A few days ago, I woke up and began my normal morning routine. I rose at 4 a.m., did an hour of meditation, then headed to the gym.

When I got to the gym, it was leg day. The previous week had been super busy with lots of early court, so I missed a lot of gym time. As a result, it had been two weeks since my last leg day. I was expecting everything to be very difficult because of that. Further, on my previous leg day, all the weights I had been using were tough for me—the kind of tough that makes you emit those obnoxious groaning and grunting sounds.

I got on the leg extension machine and started at my previous weights. But while I was on the machine, I wasn’t really thinking about the exercise. I was thinking about the meditation I had done that morning and wondered how it applied to the use of grit.

During the meditation I had this disconnected feeling from my body—which was not unusual. A bit before all this, I had watched a friend of mine tell me that grit is important. When you’re faced with an obstacle in life, you power through whatever it is. If you have enough grit, went his theory, you can overcome anything. I couldn’t help but wonder if, by thinking about grit in the first place, are we actually making things more difficult than they need to be? Could we instead just utilize the same disconnected feeling that you capture in meditation and disconnect from the agony of the crisis you’re facing?

Suddenly, my head snapped back to the gym. I realized I’d gone through all my leg extensions without even thinking about it. There was no groaning and no grunting. I had just done everything.

For the rest of the workout, I tried to replicate the effect. I consciously disconnected my mind from the exercises. Suddenly, I found myself grunting very little and surpassing every single weight in my workout.

I went home and thought, “well maybe that was a fluke. I need to see if I can replicate it.” The next day I went to the gym again, doing a different workout. And once I again, I surpassed every single weight with a minimum of grunty noises.

By separating my mind from my body it became clear to me that my mind had been holding me back. By getting rid of the limitations that my mind was bringing to the table, I was suddenly able to do more than I was before and with greater ease.

When I was working out previously, I went in thinking it was hard. I was telling myself that I needed to grit through it and finish the workout. When I got rid of that mindset and simply disconnected from the problem, the struggle disappeared.

Many of the problems we face in life are similar. We have an expectation that we need to struggle and overcome.
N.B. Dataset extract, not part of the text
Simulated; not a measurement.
{"formula": "MgMn5Ti(PO4)6", "space_group": "P1", "property": "magnetic ground state among collinear orders", "method": {"name": "r²SCAN+U (U = 1.7 eV on Mn and 1.4 eV on Ti)", "program": "dft", "known_error": "On oxides and halides with a U in our tests, it told rightly whether a magnet has a net moment or is an antiferromagnet in 158 of 184, missed measured ordered moments by 0.3 μB on average, and gave an order to 10 of 11 that really have none. Its competing phases and elements may have used any of our builds. Put on one zero, their energies agreed within 0.13 meV per atom in nine of ten, but about one magnetic run in fifty ended in another state."}, "notes": ["The moments are spins alone, and a site's is that within a sphere whose radius is about 0.4 of its atom's shortest bond.", "A label such as Mn1 counts that element's sites, in the structure's order.", "In our tests on oxides of divalent Mn or Ni, the gap in r²SCAN with a U was mostly too narrow, by up to 1.8 eV."], "caution": "Some of these results are doubtful; see the notes after them.", "structure": {"cell": {"a": 8.39, "b": 8.567, "c": 8.632, "alpha": 60.4, "beta": 60.82, "gamma": 88.99}, "sites": [["Mg", "1a", 0.0042, -0.0015, -0.0046], ["Mn", "1a", 0.2406, 0.3851, 0.4927], ["Mn", "1a", 0.2935, 0.7148, 0.8019], ["Mn", "1a", 0.67, 0.5131, 0.2185], ["Mn", "1a", 0.7216, 0.8552, 0.5467], ["Mn", "1a", 0.8027, 0.2307, 0.7819], ["Ti", "1a", 0.1891, 0.0239, 0.2186], ["P", "1a", 0.4618, 0.1101, 0.7248], ["P", "1a", 0.4939, 0.4222, 0.0068], ["P", "1a", 0.5293, 0.8293, 0.2851], ["P", "1a", 0.9669, 0.6244, 0.3001], ["P", "1a", 0.9952, 0.3297, 0.0043], ["P", "1a", 0.9947, 0.8975, 0.7076], ["O", "1a", 0.0152, 0.3059, 0.8288], ["O", "1a", 0.0365, 0.4733, 0.4211], ["O", "1a", 0.0376, 0.0728, 0.7092], ["O", "1a", 0.0907, 0.7351, 0.0559], ["O", "1a", 0.1758, 0.4709, 0.9053], ["O", "1a", 0.1656, 0.8212, 0.6674], ["O", "1a", 0.2774, 0.0497, 0.9482], ["O", "1a", 0.3197, 0.2574, 0.114], ["O", "1a", 0.3667, 0.9109, 0.2634], ["O", "1a", 0.4389, 0.2764, 0.563], ["O", "1a", 0.4733, 0.4144, 0.1979], ["O", "1a", 0.4638, 0.9492, 0.6894], ["O", "1a", 0.4858, 0.6425, 0.305], ["O", "1a", 0.478, 0.6148, 0.8656], ["O", "1a", 0.5241, 0.7935, 0.4782], ["O", "1a", 0.6397, 0.1441, 0.7182], ["O", "1a", 0.6774, 0.4025, 0.8688], ["O", "1a", 0.7236, 0.9662, 0.0878], ["O", "1a", 0.767, 0.5397, 0.3683], ["O", "1a", 0.8144, 0.3667, 0.1294], ["O", "1a", 0.8068, 0.7549, 0.9022], ["O", "1a", 0.9594, 0.782, 0.3461], ["O", "1a", 0.983, 0.1264, 0.1684], ["O", "1a", 0.9862, 0.9634, 0.5066]], "relaxed_in": "r²SCAN+U (U = 1.7 eV on Mn and 1.4 eV on Ti)", "starting_structure": "a calculated one from the Materials Project"}, "values": {"magnetic_order": "ferrimagnetic", "kind_of_order_is_decided_in_this_method": false, "net_moment_μB_per_formula_unit": 5.0, "magnetisation_T": 0.13, "site_moments_μB": {"Mn1": 4.22, "Mn2": -3.29, "Mn3": 3.37, "Mn4": 4.29, "Mn5": -4.06, "O4": -0.04, "O10": 0.04, "O21": 0.04}, "list_of_orders": [{"order": "spins opposed in all of the Mn2–Mn4 pairs at 3.00 Å, all of the Mn1–Mn3 pairs at 3.01 Å, all of the Mn2–Mn3 pairs at 4.37 Å and none of the Mn3–Mn4 pairs at 4.82 Å", "energy_meV_per_magnetic_atom": -4.0}, {"order": "the ground state's order (spins opposed in all of the Mn2–Mn4 pairs at 3.00 Å, none of the Mn1–Mn3 pairs at 3.01 Å, all of the Mn2–Mn3 pairs at 4.37 Å and none of the Mn3–Mn4 pairs at 4.82 Å)", "energy_meV_per_magnetic_atom": -3.7}, {"order": "spins opposed in all of the Mn2–Mn4 pairs at 3.00 Å, all of the Mn1–Mn3 pairs at 3.01 Å, none of the Mn2–Mn3 pairs at 4.37 Å and all of the Mn3–Mn4 pairs at 4.82 Å", "energy_meV_per_magnetic_atom": -3.3}, {"order": "parallel spins", "energy_meV_per_magnetic_atom": 0}]}, "ground_state": {"method": "r²SCAN+U", "program": "dft", "energy_above_hull_meV_per_atom": 53}, "notes_on_the_results": {"notes": ["By their coarse meshes of k-points, the list's energies can be several meV off.", "The magnetic order is undecided, since the lowest states are too close to rank with confidence. One of them has opposed spins and no net moment, and the values are for another. Spins are opposed in all of the Mn2–Mn4 pairs at 3.00 Å and in none of the Mn1–Mn3 pairs at 3.01 Å.", "No state is clearly lower than this one, of those found from 42 collinear starts. The list's distances and energies, per Mn, are from rougher runs with fewer k-points, on the structure relaxed from parallel spins. With the full k-points, and relaxed only where that promised a gain, this state lies 3.6 meV per Mn below parallel spins. Relaxing this order promised next to no gain, so its structure is the one to which the parallel start relaxed. The list leaves out further states, from −3.3 up.", "The electrons with a U may settle in several states, and this is the lowest that a search found in this cell."]}}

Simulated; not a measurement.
{"formula": "C24H22Mn3N28", "space_group": "C2", "property": "relaxed structure and formation energy", "method": {"name": "r²SCAN+rVV10", "program": "dft", "known_error": "On molecular and organic crystals with hydrogen in our tests, none with a Hubbard U, it put 14 formation energies 0.1 eV per atom below their measured enthalpies, and made volumes 5% too small, on average. Its competing phases and elements may have used any of our builds. Put on one zero, their energies agreed within 0.13 meV per atom in nine of ten, but about one magnetic run in fifty ended in another state."}, "notes": ["DFT took every step of the relaxation. No distortion of lower symmetry was looked for, except any that an order of spins or orbitals brings, so the crystal may be unstable against one.", "The hull is built from a list of measured and predicted phases of these elements, in the same method. Most of those were relaxed by a learned potential and then loosely by DFT, which in a few left the potential's cell as it was.", "In our tests the cohesive energies of 22 transition metals missed by 0.4 eV per atom on average, and a compound carries its elements' errors in proportion.", "The formation energy leaves out zero-point energy, which matters with so much hydrogen, and in our tests those of compounds rich in N–H bonds lay 0.06 to 0.19 eV per atom below their measured enthalpies.", "An organic compound can lie far above the hull and still keep, since its bonds change only over high barriers.", "The groups are judged by their atoms' distances, and leave out bonds to metals.", "A label such as Mn1 counts that element's sites, in the structure's order.", "Our list of phases has no other structure of this formula, so none was compared.", "r²SCAN makes azides too stable beside N₂. In our tests without dispersion, 11 metal azides all came out below their measured formation enthalpies (Gray and Waddington, 1956, Proc. R. Soc. Lond. A 235, 106), by 0.5 to 1.1 eV for each N₃ group. So an azide can seem stable though the real one would release energy by giving off N₂.", "Without a U, the gap in r²SCAN+rVV10 of a compound with moments on an open d shell can be several times too narrow.", "r²SCAN+rVV10 can choose the wrong magnetic order, or give one to a crystal that really has none."], "caution": "Some of these results are doubtful; see the notes after them.", "values": {"formation_energy_eV_per_atom": 0.079, "energy_above_hull_meV_per_atom": 297, "cohesive_energy_eV_per_atom": 4.87, "band_gap_eV": 0.73, "gap_is_direct": false, "least_direct_gap_eV": 0.75, "density_g_per_cm3": 1.68, "volume_Å3_per_atom": 11.13, "magnetic_order": "ferrimagnetic", "kind_of_order_is_decided_in_this_method": false, "net_moment_μB_per_formula_unit": 5.0, "covalent_groups_of_non_metals_per_formula_unit": {"C12H11N5": 2, "N3": 6}, "dimensions_of_bonding": 1, "is_polar": true, "nearest_neighbours_Å": {"N–H": 1.01, "C–H": 1.08, "N–N": 1.15, "C–N": 1.29, "Mn–N": 2.11}, "neighbours": {"Mn1": "6 N (2 at 2.11, 2 at 2.22 and 2 at 2.35 Å) [MnN₆ octahedron, uneven bonds, angles 73 to 101°]", "Mn2": "6 N at 2.16 to 2.27 Å [MnN₆ octahedron, angles 72 to 101°]", "C1, C3 and C10": "1 H at 1.08 to 1.09 Å, 1 N at 1.29 to 1.33 Å and 1 C at 1.39 to 1.45 Å (N–C–C 120 to 123°)", "C2, C4, C6, C8, C11 and C12": "1 H at 1.08 Å and 2 C at 1.39 Å (C–C–C 119°)", "C5 and C7": "1 N at 1.34 to 1.35 Å and 2 C at 1.39 to 1.48 Å", "C9": "2 N at 1.32 Å (124° apart) and 1 C at 1.48 Å", "N1": "1 N at 1.20 Å and 2 Mn at 2.16 and 2.22 Å", "N2 and N11": "2 C at 1.33 to 1.35 Å (118 to 119° apart) and 1 Mn at 2.22 to 2.27 Å", "N3, N6 and N13": "2 N at 1.15 to 1.20 Å (177 to 179° apart)", "N4, N10 and N14": "1 N at 1.16 to 1.20 Å and 1 Mn at 2.11 to 2.16 Å (N–N–Mn 126 to 151°)", "N5 and N8": "1 C at 1.29 to 1.32 Å, 1 N at 1.37 Å (C–N–N 115 to 116°) and 1 Mn at 2.25 to 2.35 Å", "N7 and N9": "1 N at 1.15 to 1.16 Å", "N12": "2 H at 1.01 and 1.02 Å (116° apart) and 1 C at 1.32 Å", "H1, H2, H3, H4, H5, H6, H9, H10 and H11": "1 C at 1.08 to 1.09 Å", "H7": "1 N at 1.01 Å, facing 1 N at 2.12 Å (N–H···N 154°)", "H8": "1 N at 1.02 Å, facing 1 N at 1.88 Å (N–H···N 165°)"}, "shortest_distances_of_other_pairs_Å": {"Mn–Mn": 3.4}, "lowest_mixture_of_other_formulas": [{"formula": "C3H6N6", "space_group": "P2_1/c", "share_of_atoms": 0.714, "formation_energy_eV_per_atom": -0.23}, {"formula": "C", "share_of_atoms": 0.169}, {"formula": "MnN", "space_group": "Fm-3m", "share_of_atoms": 0.078, "formation_energy_eV_per_atom": -0.664, "structure_is_from": "the Materials Project"}, {"formula": "N2", "space_group": "P4_2/mnm", "share_of_atoms": 0.039, "formation_energy_eV_per_atom": -0.047, "structure_is_from": "the Materials Project"}], "energy_above_that_mixture_meV_per_atom": 297}, "structure": {"cell": {"a": 16.784, "b": 10.728, "c": 12.361, "beta": 129.66}, "sites": [["Mn", "2a", 0, -0.0005, 0], ["Mn", "4c", 0.114, 0.5325, 0.0301], ["C", "4c", 0.0542, 0.0518, 0.2934], ["C", "4c", 0.0989, 0.0327, 0.4331], ["C", "4c", 0.1213, 0.4892, 0.7798], ["C", "4c", 0.1207, 0.5186, 0.6699], ["C", "4c", 0.1349, 0.8783, 0.2927], ["C", "4c", 0.1262, 0.6429, 0.6445], ["C", "4c", 0.1337, 0.696, 0.8389], ["C", "4c", 0.132, 0.7335, 0.7296], ["C", "4c", 0.1389, 0.7862, 0.9335], ["C", "4c", 0.1518, 0.7984, 0.2148], ["C", "4c", 0.1644, 0.9312, 0.5036], ["C", "4c", 0.1825, 0.8526, 0.4325], ["N", "4c", 0.0561, 0.5277, 0.1436], ["N", "4c", 0.0709, 0.9767, 0.2238], ["N", "4c", 0.0923, 0.5386, 0.2639], ["N", "4c", 0.1135, 0.1253, 0.0414], ["N", "4c", 0.114, 0.8288, 0.0891], ["N", "4c", 0.1186, 0.232, 0.0236], ["N", "4c", 0.1251, 0.5503, 0.3785], ["N", "4c", 0.1219, 0.7408, 0.0164], ["N", "4c", 0.114, 0.211, 0.697], ["N", "4c", 0.1269, 0.3363, 0.0062], ["N", "4c", 0.1288, 0.5754, 0.8637], ["N", "4c", 0.16, 0.9047, 0.9314], ["N", "4c", 0.1676, 0.1247, 0.7451], ["N", "4c", 0.2226, 0.0348, 0.7926], ["H", "4c", 0.0019, 0.1294, 0.2349], ["H", "4c", 0.0815, 0.097, 0.4831], ["H", "4c", 0.1164, 0.3933, 0.8024], ["H", "4c", 0.115, 0.4448, 0.6056], ["H", "4c", 0.1247, 0.6682, 0.5584], ["H", "4c", 0.1354, 0.8314, 0.7116], ["H", "4c", 0.1637, 0.9673, 0.9959], ["H", "4c", 0.1815, 0.936, 0.8751], ["H", "4c", 0.196, 0.7131, 0.264], ["H", "4c", 0.2017, 0.9159, 0.6133], ["H", "4c", 0.2329, 0.7722, 0.483]], "relaxed_in": "r²SCAN+rVV10", "before_relaxation": {"source": "a measured one from the Crystallography Open Database", "space_group": "C2", "cell": {"a": 17.124, "b": 10.844, "c": 12.353, "beta": 127.08}, "sites": [["Mn", "2a", 0, 0, 0], ["Mn", "4c", 0.1113, 0.5314, 0.0271], ["C", "4c", 0.0541, 0.0565, 0.2914], ["C", "4c", 0.1018, 0.0385, 0.4314], ["C", "4c", 0.1257, 0.4916, 0.7812], ["C", "4c", 0.127, 0.5207, 0.6739], ["C", "4c", 0.1322, 0.8865, 0.2879], ["C", "4c", 0.1331, 0.6429, 0.6502], ["C", "4c", 0.1356, 0.6948, 0.8384], ["C", "4c", 0.1378, 0.7321, 0.7345], ["C", "4c", 0.1377, 0.7858, 0.932], ["C", "4c", 0.1456, 0.8049, 0.207], ["C", "4c", 0.1656, 0.9434, 0.4965], ["C", "4c", 0.1803, 0.8651, 0.423], ["N", "4c", 0.0512, 0.527, 0.1407], ["N", "4c", 0.0692, 0.9804, 0.2209], ["N", "4c", 0.085, 0.5306, 0.2563], ["N", "4c", 0.1086, 0.1254, 0.0321], ["N", "4c", 0.109, 0.8327, 0.0845], ["N", "4c", 0.116, 0.2304, 0.0214], ["N", "4c", 0.1163, 0.5448, 0.3701], ["N", "4c", 0.1169, 0.7419, 0.0098], ["N", "4c", 0.1262, 0.2043, 0.7094], ["N", "4c", 0.1262, 0.3336, 0.0093], ["N", "4c", 0.1308, 0.5754, 0.8647], ["N", "4c", 0.159, 0.9013, 0.9284], ["N", "4c", 0.1798, 0.1216, 0.7573], ["N", "4c", 0.2331, 0.036, 0.8014], ["H", "4c", 0.0113, 0.1226, 0.2476], ["H", "4c", 0.0897, 0.0915, 0.4788], ["H", "4c", 0.1211, 0.4089, 0.7966], ["H", "4c", 0.1238, 0.4593, 0.6188], ["H", "4c", 0.134, 0.6655, 0.5783], ["H", "4c", 0.1424, 0.8153, 0.7207], ["H", "4c", 0.16, 0.9549, 0.9804], ["H", "4c", 0.1721, 0.9233, 0.874], ["H", "4c", 0.1809, 0.7322, 0.2446], ["H", "4c", 0.1987, 0.9316, 0.5892], ["H", "4c", 0.2226, 0.7982, 0.4648]]}}, "measured": ["Measured at an unlisted temperature: a = 17.124 Å, b = 10.844 Å, c = 12.353 Å and β = 127.08° (Journal of the American Chemical Society, 2004; COD 4112168). The relaxed volume is 6.4% smaller. In the measured cell, the relaxed fractional coordinates put every atom but H within 0.19 Å of its measured place, and every H within 0.33 Å. A measured place of H is often rough, above all where it was found with X-rays, which hardly see H and put it too near the atom that it is bonded to. One N atom's nearest N in the measured crystal lies at 1.17 Å, and in the relaxed one those two lie 1.20 Å apart. Either the calculation or the measurement may be at fault, since published coordinates are often much less sure than the cell."], "notes_on_the_results": {"notes": ["Its volume ends 6% smaller than in the measured structure from which it began. The calculation leaves out thermal and zero-point expansion.", "Through its 6 N, Mn1 shares no corner. Through its 6 N, Mn2 shares an edge with 1 Mn. That count leaves out C.", "The strongest bonds, judged by their lengths, form chains, and the shortest contact between those is N–H at 1.88 Å. Between atoms other than H it is N–N at 2.88 Å.", "Started from a learned potential's guess instead, DFT ends with 57 of the 77 atoms over 0.15 Å from the places that are given, by up to 0.49 Å for H, in a cell that is strained by up to 4%, and with other spins. That is 504 meV higher for all 77 atoms together, though on another k-mesh.", "The formation energy is relative to antiferromagnetic δ-Mn (lower in r²SCAN+rVV10 than its usual form), graphite, N₂ molecules and H₂ molecules.", "The magnetic order is undecided, since the lowest states are too close to rank with confidence.", "The band gap is indirect, from the zone-boundary point k = (0, 0, 0.5) to a point near k = (0, 0.36, 0). Both edges of the gap belong to the majority spin. The least direct gap within one spin lies at a point near k = (0.08, 0.28, 0). Here k is in the reciprocal axes of the conventional cell."]}, "run_times": {"relaxation_and_ground_state": ["The learned potential PET-OMat, first guess at the structure, which DFT may not use (77 atoms): 62 s on 4 vCPUs (AMD EPYC).", "r²SCAN+rVV10 single point, 35 runs (spin-polarised): from 22 s (77 atoms, 18 k-points, light settings) to 80 s (154 atoms, 8 k-points, light settings) on 16 vCPUs (AMD EPYC), summing to 26 min.", "r²SCAN+rVV10 relaxation, 15 runs (spin-polarised): from 42 s (77 atoms, 24 k-points, 2 steps) to 9.5 min (154 atoms, 30 k-points, 8 steps) on 16 vCPUs (AMD EPYC), summing to 38 min.", "r²SCAN+rVV10 single point with band energies, 2 runs (77 atoms, 48 k-points, spin-polarised): 91 s (bands at 31 k-points) and 2.8 min (bands at 67 k-points) on 16 vCPUs (AMD EPYC).", "Together these used 18 vCPU-hours."]}}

We feel that we need to power through every crisis that pops up in our lives. The problem is, that we end up experiencing exactly that. When something happens that we don’t like, suddenly we find ourselves powering through the struggle. But, as with my experience at the gym, if we didn’t see it as a struggle at all, then the experience would be very different. By seeing conflict, you create conflict. Then you have to overcome it. Instead, just solve the problem. Don’t turn it into a hardship.

I challenge you to look at your life. Are you expecting struggle? Are you subconsciously creating limitations that don’t need to be there? Can you approach your problems in a way that makes the issue just something you’re dealing with rather than a crisis you’re gritting your way through? Altering the approach may have a massive difference on your experience.